In my opinion chameleons and humans have one thing in common. We change our colours in order to conform to societies “norms”.
I feel I have been a chameleon in so many phases of my life. It began in school, trying to find my place in the social food chain. I tried to change myself in order to fit in and be accepted. I thought my differences were my weaknesses. I thought looking and acting a certain way…by changing my colours I would be accepted one day into a group.
First it started of with my exterior. As an eleven year old I wore blazers, big fluffy jackets, and multicolour tights. I loved bows and sparkles. I dressed how I wanted to dress. In my sixth class photos everyone was wearing Hollister hoodies and jeans while I wore a big yellow bow in my hair, yellow jeans and a stripy blazer. I didn’t even realise I was dressed different to the rest until years later. I was confident in myself. I didn’t care what other people thought of me.
However that all changed the first day of secondary school. That morning I got up early and did my hair. I plaited it and added two butterfly clips. I was really frightened on my first day because I knew nobody. When I walked into school lots of girls were wearing mascara had straight hair and their skirts were rolled up…my skirt was so big for me it touched the floor ( that skirt lasted me 6 years !).
There was a girl near my locker and one of the first things she said to me was ‘what is in your hair’ and started laughing. I ran to the bathroom and binned the butterfly clips, took out my braids and rolled up my skirt. This was the beginning of me becoming a chameleon.

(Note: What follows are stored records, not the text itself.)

Simulation summary

cation–anion codoped Pca2₁ ZrO$_{2}$ (Al on 6.25% of cation sites, F on 3.12% of anion sites), unstressed, one Zr$_{30}$Al$_{2}$O$_{62}$F$_{2}$ special quasi-random structure, single-domain, long axis labelled 1, positive 3 along the polarization relative to the fluorite parent phase by HSE06 hybrid DFT (remark: not checked against measurements) => elastic constant C44 78 GPa, elastic constant C55 60 GPa, elastic constant C66 101 GPa
tetragonal WSi$_{2}$ [#139], H atoms dispersed at random in the lattice interstices, defect-to-lattice-site ratio 12.2:100 by DFT (PBEsol) => density 9.65 g/cm³, volume change from the perfect crystal with as many sites (uncertain by 0.5 points or more) 3.3 %
Fe in place of Ti paired with a vacancy of O at the 180° domain wall on (100) in tetragonal PbTiO3, with a and b clamped to SrTiO3, charge +1, defect at (0.5, 0.5, 0.5) and (0.5, 0, 0.5) of the non-polar parent's cell, one defect per 65 Å² of wall by HSE06 on r²SCAN+rVV10 geometries (remark: not checked against measurements; uncorrected for its images' field, which can attract the wall) => binding energy to the wall (positive if they attract) 0.315 eV, size of its energy difference between the two domains 0.004 eV
gaseous Hf(C8H14NO2)2(OtBu)2 (C8H14NO2 has SMILES CC1(C)COC(C(C)(C)[O-])=N1), from the crystal with space group P21/c, 4 formula units per primitive cell by rev-vdW-DF2 => dipole moment 4.72 D, mean Hf-O bond length 2.005 Å, mean Hf-N bond length 2.384 Å
polar orthorhombic (Pca21) HfO$_{2}$ with Ca on 3.12% of the cation sites and compensating vacancies on 1.56% of the O sites, (001) film with ε$_{xx}$ = ε$_{yy}$ = -2% in the film plane, one Hf$_{31}$CaO$_{63}$ SQS supercell, homogeneous reversal via space group Pbcm, O atoms traversing the cation planes by HSE06 on r²SCAN+rVV10 geometries => calculated band gap (at the transition state) 4.82 eV
a-Ta$_{2}$O$_{5}$ (4.7 OH/nm²), reaction [C4H9O3P]H* + HfCl4 → [C4H9O3P]HfCl3* + HCl at a full inhibitor layer of butylphosphonic acid (bound by BuPO3H2 + OH* → PC4H10O3* + H2O; 4.7 per nm²), less one molecule per cell,, 1.27 nm² of surface per supercell by rev-vdW-DF2//r²SCAN+rVV10 (remark: not checked against measurements; a chelated product may be lower; one patch of a glass that a learned potential made; the reference layer relaxed to a lower form; the slab has a lower form) => reaction energy (from the separated reactants to the separated products) -0.26 eV
gaseous SiF(OMe)2⁺, singlet, cation of: fluorodimethoxosilicon by ωB97X-D3(BJ) => Si-F distance 1.544 Å, Si-O distance (center to ligand) 1.545 Å, smallest F-Si-O angle 116 degrees, largest F-Si-O angle 120 degrees, O-Si-O angle 124 degrees
B3-type Ga$_{0.75}$Sc$_{0.25}$N with Gd at 12.5% cation-site occupancy, σ = 0, single SQS configuration, Ga$_{30}$Sc$_{12}$Gd$_{6}$N$_{48}$ by HSE06 on r²SCAN+rVV10 geometries (remark: this method missed its lab check; 4f levels left out) => calculated band gap (counting any defect levels) 3.27 eV
amorphous SiOₓ with x = 1.5 (modelled as Si44O66), reaction Si-O + HF → Si-F + H-O of one molecule with one Si-O bond, at one 1.63 Å bond picked as typical, with the attacked Si bonded to 3 O and 1 Si, and the leaving O to 2 Si at an angle of 137° to the bond by PBE0-D3(BJ) on r²SCAN+rVV10 geometries (remark: the same calculation in r2SCAN+rVV10 missed its lab check on reaction energies; the glass is a bond-switching model) => reaction energy (from the free gas and the empty glass, negative if favourable) 0.50 eV
the aqueous cleavage of the Si-N bond of SiH2(NH2)-NHSiH3 (a cluster model of hydrogen-rich nitride or polysilazane) by HF with H3O⁺, 3 further explicit waters, etchant at 1 mol/L, its parts already together, associative path by ωB97M-V/SMD//B3LYP-D4 (remark: this method missed its lab check; no saddle was found, so a constrained structure stands in for it) => Gibbs energy of the first transition state relative to the separated reactants (Si-O forms, 25 °C) -10.3 kJ/mol, Gibbs energy of the fifth transition state relative to the separated reactants (Si-N breaks, 25 °C) -71.8 kJ/mol
clean RuAl(110), surface Ru atom (bonded to H, 6 Al and 4 Ru, and to C of the adsorbate; 0.1 Å above the adsorbate-free surface's top heavy atom; one of 2 alike) beside reacted GaEt3 (split into C2H5Ga (on Al and Ru) and 2 × C2H5 (on Ru)), surface coverage 1.00 nm⁻² by r²SCAN ΔSCF on r²SCAN+rVV10 geometries (remark: its lab check passed, but had no case like this; its calibration, in a metal, may not carry over; other products may be lower) => core-level Ru 3d5/2 binding energy (from the Fermi level, calibrated to one measured line) 278.74 eV
the gas-phase dissociative ionization e⁻ + CFClBr2 → CFBr2 + Cl⁺ + 2 e⁻ by B2GP-PLYP-D3(BJ)//ωB97X-D3(BJ) (remark: this method's mean absolute error is over its lab check's limit) => thermochemical threshold energy at 0 K 15.98 eV
Si, sulfur–oxygen defect pair (S$_{Si}$–O$_{i}$), charge +2, Cs symmetry, local vibrational mode: the 2nd highest of 2, mainly a stretch of Si-O by r2SCAN meta-GGA => share of the mode's kinetic energy (on a Si 1.65 Å from the defect's O) 0.45, share of the mode's kinetic energy (on a Si 1.60 Å from the defect's O) 0.42, share of the mode's kinetic energy (on the defect's O) 0.11
the reactant complex of the gas-phase protolysis Al(CH3)3 + (CH3)3CNH2 → Al((CH3)3CNH)(CH3)2 + CH4, singlet by r²SCAN-D4//ωB97X-D3(BJ) (remark: not checked against measurements) => enthalpy at 298 K relative to the separated reactants -110.9 kJ/mol
gaseous Ir(NMe2)3, name: tris(dimethylamido)iridium by ωB97M-V without VV10//ωB97X-D3(BJ) (remark: not checked against measurements) => mean static electronic polarizability 23.4 Å³
cleavage of hydrogen from surface-bound CH$_{3}$CH$_{2}$CH$_{2}$C, with CH$_{3}$CH$_{2}$CHC and H both staying adsorbed, on Mo$_{3}$Si(110) terminated by silicon by harmonic transition-state theory on optB88-vdW//rev-vdW-DF2 (remark: the same calculation in rev-vdW-DF2 missed its lab check on barriers) => log10 of the forward rate constant in s⁻¹ (200 °C) 8.3, log10 of the forward rate constant in s⁻¹ (300 °C) 9.1, log10 of the forward rate constant in s⁻¹ (400 °C) 9.6, log10 of the backward rate constant in s⁻¹ (300 °C, per site at unit coverages) 10.8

A week later I bought my first Hollister tracksuit. After that I downloaded my first form of social media, which brought on a whole new wave of pressure to look and act a certain way. Peer pressure and fitting into society’s norms is one thing in school but with social media you can multiply that pressure by 100% because you are bombarded everyday with photoshopped pictures and filtered lives which are unattainable. This is where I began to change my interior. My believes and my thought processes began to change. One of my teachers in drama school describes the negative voice in our heads as ‘the little f*****.’ The little f***** in my head began to tell me I was too fat, a failure, that I was weird and needed to change. I began looking at other girls’ instagram accounts and tried to copy the way they posed and dressed. I started following extreme diets and I began to strive for perfection in everything I did. I was changing my colours so often in the hope of acceptance that I forgot what colours I started with. I began to lose sight of who I was.

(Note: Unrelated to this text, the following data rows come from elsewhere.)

Calculated properties

| crystal | system | theory | remark | charge state of lowest formation energy for EF from Ev to Ec of 4H-SiC [e] |
|---|---|---|---|---|
| Si DB (three O back bonds) with the DB atom replaced by As near the interface of SiO2 on the (0001) and (000-1) faces of 4H-SiC | 4.6 Å into the amorphous SiO2 from interface 1, the Si face (0001) of 4H-SiC against SiO2 | HSE06 hybrid DFT | one site in one model; shallow levels aren't counted | 0.00 |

Computed values

formula, symmetry, case, functional, remark, result
cubic ThNiSn intermetallic, F-43m, -, r2SCAN meta-GGA, -, total magnetic moment per atom 0.00 Bohr magnetons per atom
monoclinic calcium lead copper fluoride (Ca8PbCu7F32), P2, -, r2SCAN+U, the magnetic order is undecided, total magnetic moment per atom 0.10 Bohr magnetons per atom
orthorhombic niobium gallium germanide (NbGaGe), Cmcm, (131) surface, r2SCAN meta-GGA, -, H2 adsorption energy ΔE_ads in the molecular state from r2SCAN -0.61 eV
cubic thorium nickel antimonide (Th3Ni3Sb4), I-43d, -, r2SCAN meta-GGA, -, enthalpy of formation -1.00 eV/atom
rhombohedral NiGaS2Cl, R3m, -, r2SCAN+rVV10, the magnetic order is undecided, maximum on-site magnetic moment 1.50 μB; net magnetization 0.00 T; ferromagnetic stabilization energy relative to the lowest competing magnetic order 0.0 meV per magnetic atom
orthorhombic Ti2TaB4Bi, Pmmn, -, r2SCAN+rVV10, -, enthalpy of formation -0.81 eV/atom
tetragonal barium silver copper telluride (BaAgCuTe2), P4/nmm, -, HSE06+D3, -, computed minimum direct band gap 0.93 eV; computed E_gap with SO coupling 0.74 eV; density 7.27 g cm⁻³; energy above the lowest-energy combination of other phases 29 meV atom⁻¹
BeGeAs2, I-42d, elements: metals, r2SCAN meta-GGA, -, lowest antisite pair formation energy 0.84 eV
monoclinic neodymium yttrium tantalum nitride (Nd2YTaN4), C2/c, -, r2SCAN meta-GGA, -, density 8.94 g cm⁻³; total DOS at the Fermi energy 0.235 per eV per atom
hexagonal AuIn intermetallic, P6_3/mmc, -, r2SCAN meta-GGA, -, density 11.59 g cm⁻³; energy above the lowest-energy combination of other phases -20 meV atom⁻¹; E_coh 3.19 eV/atom; total DOS at the Fermi energy 0.41 per eV per atom
orthorhombic tantalum tungsten carbide (TaW4C5), Amm2, -, r2SCAN meta-GGA, -, density 15.28 g cm⁻³; energy above the lowest-energy combination of other phases 95 meV atom⁻¹; E_coh 7.97 eV/atom; total DOS at the Fermi energy 0.29 per eV per atom
trigonal magnesium hafnium boride (MgHf2B3), P-3m1, -, r2SCAN meta-GGA, -, incompressibility 142 GPa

| Crystal | Case | Functional | Remark | Total-energy difference, final state (relaxed slab, departed species at rest) minus initial state (undisturbed slab, free projectile) [eV] |
|---|---|---|---|---|
| bare Si(100), with buckled dimers (p(2×2)) | one impact of a neutral 25 eV H atom, incident along the normal, aimed at a point 0.1 Å from the highest Si atom, on a line that passes 0.10 Å from Si at the top and 1.82 Å from Si 1.4 Å below the top, slab at 0 K | r²SCAN | not checked against measurements; the pseudopotentials make the closest collision's repulsion too low; one trajectory, not a mean; too near zero to tell its sign | 0.01 |
| adsorbate-free monoclinic HfO2(-111) | one impact of a neutral 50 eV Ar atom, incident along the normal, aimed at a point 0.1 Å from the highest atom, which is O, on a line that passes 0.10 Å from O at the top and 1.82 Å from Hf 0.9 Å below the top, slab at 0 K | PBEsol on r2SCAN geometries | not checked against measurements; one trajectory, not a mean | 1.24 |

We all do it, consciously or subconsciously, I think it is a form of survival. From another perspective, I found it hard to watch others turn into chameleons. I had a friend who when were together alone she was funny and kind. She was incredibly intelligent and beautiful. However when we were with this certain group of people her colours changed. She turned into a completely different person. She pretended like she didn’t know me in front of them, and slowly she just cut me off. I think for me the hardest part about this was the sense that I was grieving someone I thought I knew.
I believe one of the fundamental reasons people change their colours so often is because we crave acceptance, love and friendship. When we are embarking on these new relationships, our minds begin to predict what we think other people will like, and we start to listen to the “little f*****”. This saddens me because I believe our unique colours is what makes society beautiful. Without diversity in religion, race, sexuality etc our world would be incredibly bland. We shouldn’t live in fear that we won’t be accepted into society or a group of friends because at the end of the day we are all in the same boat….we are all different !
I believe that the people in this world who spew hatred and are unaccepting towards others, may themselves not be accepting their own true colours. It can be hard to accept others when you can’t accept yourself.
…So now if I could go back and give my younger self advice I would tell her to take those butterfly clips out of the bin and put them back in your hair.